Rhythm: harnessing data parallel hardware for server workloads

  • Authors:
  • Sandeep R. Agrawal;Valentin Pistol;Jun Pang;John Tran;David Tarjan;Alvin R. Lebeck

  • Affiliations:
  • Duke University, Durham, USA;Duke University, Durham, USA;Duke University, Durham, USA;NVIDIA Corporation, Santa Clara, USA;NVIDIA Corporation, Santa Clara, USA;Duke University, Durham, USA

  • Venue:
  • Proceedings of the 19th international conference on Architectural support for programming languages and operating systems
  • Year:
  • 2014

Quantified Score

Hi-index 0.00

Visualization

Abstract

Trends in increasing web traffic demand an increase in server throughput while preserving energy efficiency and total cost of ownership. Present work in optimizing data center efficiency primarily focuses on the data center as a whole, using off-the-shelf hardware for individual servers.

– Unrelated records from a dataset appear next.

Simulation summary

Compound & Space group & System & Theory & Result \\
\hline
ordered Ta$_{0.5}$Nb$_{0.5}$Mo$_4$ & Cmmm & biaxially strained by +1% in the (001) plane & DFT-HSE06 & strain-induced change in total energy 3.976 meV/atom; average in-plane stress (σ$_{xx}$ + σ$_{yy}$)/2 (tensile > 0) 4.147 GPa \\
Hg4Se3S & Amm2 & -4.5% uniaxial strain along [010], other dimensions held & DFT-r2SCAN & strain-induced change in total energy 11.86 meV/atom; uniaxial stress (+ tensile, − compressive) -2.835 GPa \\
rock-salt AlN & - & biaxially strained by -2.4% in the (001) plane & PET-OMat-S (machine-learned potential) & strain-induced change in total energy 13.81 meV/atom; average in-plane stress (σ$_{xx}$ + σ$_{yy}$)/2 (tensile > 0) -11.93 GPa \\
SrBi2O6 & P-31m & +4.5% biaxial strain in the (10-10) plane & SCAN+rVV10 & strain-induced change in total energy 22.44 meV/atom; average in-plane stress (σ$_{xx}$ + σ$_{yy}$)/2 (tensile > 0) 5.035 GPa \\
zinc-blende ZnTe & - & biaxially strained by +0.75% in the (111) plane & Stillinger-Weber (force field) & strain-induced change in total energy 0.861 meV/atom; average in-plane stress (σ$_{xx}$ + σ$_{yy}$)/2 (tensile > 0) 0.652 GPa \\
Sc$_3$As$_2$S & Immm & (100)-plane biaxial strain: -3%, cell clamped out of plane & DFT (LDA) & strain-induced change in total energy 28.15 meV/atom; average in-plane stress (σ$_{xx}$ + σ$_{yy}$)/2 (tensile > 0) -8.754 GPa \\
tetragonal InAgS$_2$ & - & [100] axis strained by +2%, remaining dimensions unchanged & SevenNet-0 (machine-learned potential) & strain-induced change in total energy 1.860 meV/atom; uniaxial stress (+ tensile, − compressive) 1.156 GPa \\
ordered Sc$_{0.5}$Al$_{0.5}$N & P3m1 & (11-20)-plane biaxial strain: +2%, cell clamped out of plane & DFT-PBEsol & strain-induced change in total energy 10.17 meV/atom; average in-plane stress (σ$_{xx}$ + σ$_{yy}$)/2 (tensile > 0) 6.670 GPa \\
Co3N & P6322 & -2.25% biaxial strain in the (11-20) plane & PET-OMat-S (machine-learned potential) & strain-induced change in total energy 9.938 meV/atom; average in-plane stress (σ$_{xx}$ + σ$_{yy}$)/2 (tensile > 0) -7.534 GPa \\
BaGaAlSe4 & P4/nbm & -0.75% biaxial strain in the (001) plane & rVV10 & strain-induced change in total energy 0.634 meV/atom; average in-plane stress (σ$_{xx}$ + σ$_{yy}$)/2 (tensile > 0) -0.471 GPa \\
Al$_3$Ga$_4$P$_3$Sb$_4$ & R3m & +6.75% [0001]/[1-100] shear strain & r2SCAN+D4 & strain-induced change in total energy 12.87 meV/atom; shear stress 2.501 GPa \\
FePd2Cu & P4/mmm & -0.75% uniaxial strain along [001] & EAM (force field) & strain-induced change in total energy 0.118 meV/atom; uniaxial stress (+ tensile, − compressive) -0.366 GPa \\
AgBC$_4$N$_4$ & P-43m & ε_[111] = +2.25%, uniaxial & DFT (LDA) & strain-induced change in total energy 0.388 meV/atom; uniaxial stress (+ tensile, − compressive) 0.315 GPa \\
ordered In$_{0.25}$Al$_{0.5}$Ga$_{0.25}$As$_{0.5}$Sb$_{0.5}$ & Pm & biaxially strained by +1.5% in the (010) plane & PET-OMAD-S (machine-learned potential) & strain-induced change in total energy 3.937 meV/atom; average in-plane stress (σ$_{xx}$ + σ$_{yy}$)/2 (tensile > 0) 1.546 GPa \\
MgZnSSe & R3m & +3% biaxial strain in the (10-10) plane, other dimensions held & DFT-PBEsol & strain-induced change in total energy 16.55 meV/atom; average in-plane stress (σ$_{xx}$ + σ$_{yy}$)/2 (tensile > 0) 3.692 GPa \\
ZnO & F-43m & +4.5% uniaxial strain along [001] & TM & strain-induced change in total energy 4.078 meV/atom; uniaxial stress (+ tensile, − compressive) 2.891 GPa \\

Co3Cs2S4 [C2/m] by r2SCANh => calculated largest spacing between adjacent energy levels near the Fermi level 1.662 eV, calculated HOMO-LUMO gap 1.662 eV, largest on-site spin moment 2.580 μ_B
FePt2 [I4/mmm] by EAM (force field) => V/N 13 Å^3/atom
ZnInNO [Pmc21], (010) surface, 11.6 Å film by optB88-vdW (remark: doubtful: it includes the strain energy of another functional's geometry) => surface energy 1.8 J m⁻²
Ag2AuPt [R-3m], (11-20) face, 8.4 Å thick film by EAM (force field) => surface energy 1.4 J m⁻²
CN2Nb6 [P-31m], (10-10) face, 18.4 Å thick film by vdW-DF3-opt2 (remark: doubtful: it includes the strain energy of another functional's geometry) => surface energy 3.0 J m⁻²
CoNi3Si4Zr2 [P-4m2], neutral Co on the Zr site (CoZr), 40 atoms per supercell by DFT-PBEsol => average outward displacement of the defect's nearest neighbors -0.024 Å, largest host-atom relaxation distance 0.131 Å
B5Fe12Si [Immm], neutral Si on the Fe site (SiFe) (14-fold site), 36 atoms per supercell by DFT (LDA) (remark: doubtful: the cells may differ in a second way, such as a distortion that only some of them made, so their differences needn't come from the stated change) => electronic density of states near the Fermi level (within about 0.4 eV) 0.986 states/eV per atom, spin polarization near the Fermi level -26.33 %, net spin magnetic moment per cell 37.05 μ_B, largest on-site spin moment 2.108 μ_B
Cd4SeTe3 [Cm] by DFT-PBEsol => V/N 32 Å^3/atom
HfMoSi [Pnma] by DFT-PBEsol => electronic density of states near the Fermi level (within about 0.4 eV) 0.454 states/eV per atom
InPt2Sc, thin (110)-oriented layer, about 9 Å thick, with gallium in place of the outermost indium by MS0 => vacuum work function 4.2 eV
Al4Ir2LaPd [R-3m], (10-10) face, 4.9 Å thick film by DFT-r2SCAN => mean NN distance 2.508 Å, height difference between the highest and lowest nuclei in the film 5.027 Å, shortest interatomic distance 2.390 Å
rock-salt NTi [Fm-3m] by GFN1-xTB (tight binding) => bulk modulus K 235 GPa [observed: bulk modulus = 325 GPa (cubic)]
Mg4Cd2Y3Ag3 [Imm2] by SevenNet-0 (machine-learned potential) => E_f -0.2 eV/atom
Hf2La2O5Se2 [I4/mmm] by DFT-HSE06 => a-axis lattice constant 4.055 Å, lattice constant c 24.73 Å, ρ_calc 7.125 g/cc, mean NN distance 2.310 Å, shortest interatomic distance 1.933 Å
Sc6SnZn5, thin (010)-oriented layer, t_film ≈ 7 Å, surface ∥ parent {110}_cubic, outermost Sc → Lu by HISS+SOC => calculated electronic band gap 0.0 eV
MgZn3Se3Te [R3m], (11-20) surface, 10.3 Å film by DFT-r2SCAN => VBM depth below vacuum 5.7 eV
Co7Ti2 [Fmmm] by DFT-PBEsol => lowest Γ-point phonon frequency excluding acoustic modes (imaginary reported as negative) 94.89 cm-1
Co5Cu [P-6m2], (11-20) face, 4.9 Å thick film by DFT-HSE06 => calculated electronic band gap 0.0 eV
S3SeSi4 [C2] by r2SCAN+rVV10 => average bond length from S to its 2 closest atoms 2.161 Å, average bond length from Se to its 2 closest atoms 2.303 Å
Sc2Cu2Sn [P4/mbm], (101) surface, 9.3 Å film by DFT-PBEsol => electronic density of states near the Fermi level (within about 0.2 eV) 0.804 states/eV per atom
Ca5Pb3 [P6_3/mcm] by BEEF-vdW => electronic density of states near the Fermi level (within about 0.4 eV) 0.677 states/eV per atom
SrAl2Te4 [I422], (100) surface, 16.4 Å film by DFT-HSE06 => surface energy 0.2 J m⁻²
RbSb [P2_12_12_1], (001) face, 12.7 Å thick film by DFT-HSE06 => E_vac − E_CBM 1.1 eV
Sc2VFeO6 [P21/c] by DFT-r2SCAN => V/N 10 Å^3/atom
STi [P6_3/mmc], Ta substitutional on Ti (TaTi), 1/18 substitution by GFN1-xTB (tight binding) => electronic density of states near the Fermi level (within about 0.4 eV) 3.036 states/eV per atom
La3NiCu3 [C2/m] by PET-OMat-S (machine-learned potential) => V/N 23 Å^3/atom
AuBa4Rh2Zn [P-6m2], neutral Au vacancy (VAu), 32-atom supercell, referenced to the pure elements by MACE-MPA-0 (machine-learned potential) => formation energy 1.7 eV
I6InY [C2], free-standing 2D crystal, 3-layer stack by optB86b-vdW => VBM depth below vacuum 6.5 eV
InSb [P3m1], Si substitutional on Sb (SiSb), 1/18 substitution by DFT-r2SCAN => a-axis lattice constant 4.598 Å, lattice constant c 7.572 Å, doped-site bond distance d_avg, averaged over the 4 nearest neighbours 2.605 Å, ΔV/V (per-atom volumes) -1.548 %
Bi5TeY6 [C2/m], (010) face, 19.8 Å thick film by HISS => calculated electronic band gap 0.0 eV
AgMgPdPt [Pmmm], neutral Mg on the Pd site (MgPd), 32 atoms per supercell by HISS => electronic density of states near the Fermi level (within about 0.4 eV) 0.218 states/eV per atom
KIBr6 [C2/m], Rb substituting for K, 1 in 4 by DFT-r2SCAN (remark: doubtful: it includes the strain energy of another functional's geometry) => substitution energy -0.1 eV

Calculated properties

formula, symmetry, functional, result
La5AsS5, #12, r2SCAN+rVV10, real part of the dielectric constant at a wavelength of 633 nm 4.1; imaginary dielectric function ε2(633 nm) 0.79
SrBi2PdO6, #146, r2SCAN, ΔE_hull 126 meV per atom; atomisation energy per atom 4.10 eV/atom; density 7.86 g/cm3; heat of formation with spin-orbit effects included -1.267 eV/atom
Zr3Cu4Sn6, #139, r2SCAN, Fermi-level DOS projected onto Zr 4d orbitals (per eV per Zr atom) 0.65; Fermi-level DOS projected onto Cu 3d orbitals (per eV per Cu atom) 0.057; Fermi-level DOS projected onto Sn 5s orbitals (per eV per Sn atom) 0.016; Fermi-level DOS projected onto Sn 5p orbitals (per eV per Sn atom) 0.15
BaLa2Rh, #166, r2SCAN, d(log moment)/d(log volume) -0.37; bulk modulus −V(∂P/∂V) 18.9 GPa
CaScAsO, #51, r2SCAN, formation energy from the elements -2.4 eV/atom
Ca2NF, #160, r2SCAN shifted to the HSE06 gap, direct-transition absorption onset at α = 1 × 10⁴ cm⁻¹ 2.90 eV; calculated absorption onset energy minus bandgap 0.05 eV; direct-transition absorption onset at α = 10 × 10⁴ cm⁻¹ 3.60 eV; absorption coefficient at 589 nm from direct transitions 0.00 per μm; limiting efficiency of a 0.5-micrometre-thick solar cell based on the direct absorption spectrum 5.5 %
Cs2Cd(SeO3)2, #166, r2SCAN, selenium electric field gradient (Vzz) -33.6 ×10²¹ V/m²; ηQ(Se) 0.00; oxygen electric field gradient (Vzz) 13.4 ×10²¹ V/m²; ηQ(O) 0.18; modulus of the oxygen nuclear quadrupole coupling e²Qq/h 8.28 MHz; highest NQR transition frequency for O 2.47 MHz
La2PH3, P-3m1, r2SCAN shifted to the HSE06 gap, calculated absorption onset energy minus bandgap 0.49 eV; direct-transition absorption onset at α = 10 × 10⁴ cm⁻¹ 2.27 eV; absorption coefficient at 589 nm from direct transitions 3.4 per μm; limiting efficiency of a 0.5-micrometre-thick solar cell based on the direct absorption spectrum 16.0 %
Li2MoCl6, #148, HSE06, max abs(m) in Mo atomic spheres 1.41 Bohr magnetons
Ba2FeTiO6, #156, r2SCAN+U, Fermi-level DOS projected onto Ba 5d orbitals (per eV per Ba atom) 0.020; Fermi-level DOS projected onto Fe 3d orbitals (per eV per Fe atom) 0.27; Fermi-level DOS projected onto Ti 3d orbitals (per eV per Ti atom) 0.051; Fermi-level DOS projected onto O 2p orbitals (per eV per O atom) 0.21
SrSb, #189, r2SCAN+rVV10, shear modulus 21.0 GPa; Young's modulus of elasticity 52.8 GPa; Poisson ratio (ν) 0.26; density 4.69 g/cm3; bulk modulus −V(∂P/∂V) 35.9 GPa; elastic anisotropy (universal index) 0.12
RbK3Cd2Sn2, #6, r2SCAN, conduction-band density-of-states effective mass 0.81 m_0; effective density of states in the conduction band at 300 K 1.8e+19 cm⁻³; gap to the next-higher conduction band 0.62 eV; mh* 0.90 m_0; mdh* 1.0 m_0; VB effective density of states at 300 K 2.6e+19 cm⁻³
TaNbPd2B2, #38, r2SCAN, average imaginary part of the interband relative permittivity (800–2500 nm) 29
V3Zn3N, #227, r2SCAN, vanadium electric field gradient (Vzz) -2.45 ×10²¹ V/m²; ηQ(V) 0.49; modulus of the vanadium nuclear quadrupole coupling e²Qq/h 3.08 MHz; highest NQR transition frequency for V 0.644 MHz; nitrogen electric field gradient (Vzz) -0.08 ×10²¹ V/m²; ηQ(N) 0.00
K2Sb(SO4)F3, #19, r2SCAN, energy separation between the two highest valence bands 0.00 eV
C12H8CuIN4, #2, r2SCAN+rVV10, energy separation between the two highest valence bands 0.00 eV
Computed values

Within DFT-PBEsol, tetragonal NaLiRaSnTe4 (I-4, #82) is found to have a median energy of optical transitions of 3.963 eV.

CsIF6 (R-3m) was studied in TASK, where its median energy of optical transitions equals 9.864 eV.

Task: estimate the one-shot HSE06 on r2SCAN+rVV10 orbitals and geometries result for an unsupported 6-cation-layer HfO2 (-111) slab cleaved from the monoclinic P21/c phase (clean surfaces, 1 Be substituting for Hf and 1 O vacancy per 44 Å² cell, dopants in the central layers) (remark: not checked against measurements).
Answer: solution energy (taking up wurtzite BeO and giving off monoclinic HfO2) 3.060 eV per Be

Simulation summary

Formula & Space group & Case & Theory & VBM depth below vacuum [eV] \\
\hline
Ag2Sn3Se8 & C2/m & (110) surface, 13.0 Å film & LDA & 5.45 \\
strontium pyrovanadate (Sr$_2$V$_2$O$_7$) & - & film with its surfaces parallel to the (110) planes, about 12 Å thick (on the ordered crystal's own axes) & HISS & 7.90 \\
BrHSTl$_2$ & - & film with its surfaces parallel to the (100) planes, about 12 Å thick (on the ordered crystal's own axes) & r²SCAN & 5.04 \\
Cl$_4$Cs$_2$O$_2$Ru & I4/mmm, #139 & (100) face, 14.5 Å film & HSE06 & 7.54 \\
Computed values

Pt7Pd2 (space group P-62m) by PET-OMat-S (machine-learned potential) -> incompressibility 218 GPa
{"formula": "amorphous 1:2:1 indium-gallium-zinc oxide", "case": "In atom (neighbours O at 2.08, 2.11, 2.12, 2.16 and 2.17 Å; nearest metal Ga at 3.16 Å; 4.88 Å from the defect) at an O vacancy holding one H (charge 0; as H on metal; the missing O was bonded to 1 In and 2 Zn; nearest metals Zn at 1.8 Å, Zn at 1.8 Å, In at 2.6 Å, Ga at 3.3 Å and Ga at 3.7 Å)", "xc": "LAK on r²SCAN geometries", "remark": "a learned potential made the glass; this form is never the stable one in HSE06", "spin-up minus spin-down s-electron count in the atomic PAW sphere [electrons]": 0.002, "on-site p spin magnetisation within the PAW radius [electrons]": 0.002, "d component of the site-projected spin magnetisation (PAW sphere) [electrons]": 0.001}
{"formula": "C54-titanium disilicide", "case": "substitutional nitrogen on the silicon site", "xc": "RPBE", "remark": "not checked against measurements", "lowest principal value of the force dipole tensor (positive when it dilates the crystal) [eV]": -11.3, "median of the three elastic dipole tensor eigenvalues (positive when the crystal tends to expand) [eV]": -3.4, "largest principal value of the elastic dipole tensor (positive for lattice expansion) [eV]": 0.9}
{"formula": "aqueous half-reaction [MoO3(OH)]⁻ + H2O + H⁺ + e⁻ ⇌ [MoO(OH)4]⁻", "xc": "PBE0-D3(BJ)/SMD//B3LYP-D4 with 12 explicit outer waters", "remark": "the method's mean absolute error on like measurements is 0.19 V", "E⁰ vs. standard hydrogen electrode [V]": -0.20}
{"formula": "β-Si3N4(0001) with NH2 and NH coverages of 6.0 and 6.0 nm⁻²", "case": "band of the antisymmetric deformation of CH3 bonded to C (mixed with the antisymmetric deformation of CH3 bonded to N; scissor of CH2 bonded to C and N; 7 modes per cell) at the reacting site after the step N-H* + Hf(NEtMe)4 → N-Hf(NEtMe)3* + HNEtMe, cell covering 1.5 square nanometres", "xc": "rev-vdW-DF2", "remark": "such values missed their lab check in r2SCAN+rVV10; the product may have lower forms", "intensity-weighted centroid of the harmonic frequencies [1/cm]": 1438}
{"formula": "gaseous GeMe3Br", "case": "name: bromotrimethylgermane", "xc": "ωB97M-V//ωB97X-D3(BJ)", "positive-ion energy change on relaxing from the neutral's geometry [eV]": -0.37}
{"formula": "Al3Sc (scandium trialuminide)", "sg": "Pm-3m, #221", "case": "substitutional sodium on the scandium site", "xc": "PBEsol on r²SCAN geometries", "remark": "not checked against measurements", "Na impurity formation energy, referenced to bulk Na and bulk Sc [eV]": 2.61}
{"formula": "Mg_Ir in the outermost atomic layer of Ir(100)", "xc": "rev-vdW-DF2", "remark": "this method missed its lab check on pure metals; the real surface reconstructs, unlike this one", "Mg-for-Ir substitution energy vs. solid magnesium and iridium [eV]": -1.67, "ΔE_seg (this site minus the equivalent site at 3.8 Å depth) [eV]": -1.12}
{"formula": "pristine Si(100) in the p(2×2) buckled-dimer reconstruction after an uptake of 13.5 F atoms nm⁻²", "case": "recoil ejection of SiF3 from the surface, whole SiF3 group kicked along the outward surface normal, 1 Si–Si bond to the surface, group's Si atom 1.24 Å below the topmost atom, 1.18 nm² cell, 0 K", "xc": "HSE06 on r²SCAN geometries", "remark": "the same calculation in r2SCAN missed its lab check on differences between elements' cohesive energies", "rigid separation energy of neutral SiF3 from the surface (no atoms relaxed) [eV]": 2.88}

Server capacity is typically increased by adding more machines, which is cheap, though inefficient in the long run in terms of energy and area. Our work builds on the observation that server workload execution patterns are not completely unique across multiple requests. We present a framework---called Rhythm---for high throughput servers that can exploit similarity across requests to improve server performance and power/energy efficiency by launching data parallel executions for request cohorts. An implementation of the SPECWeb Banking workload using Rhythm on NVIDIA GPUs provides a basis for evaluating both software and hardware for future cohort-based servers. Our evaluation of Rhythm on future server platforms shows that it achieves 4x the throughput (reqs/sec) of a core i7 at efficiencies (reqs/Joule) comparable to a dual core ARM Cortex A9. A Rhythm implementation that generates transposed responses achieves 8x the i7 throughput while processing 2.5x more requests/Joule compared to the A9.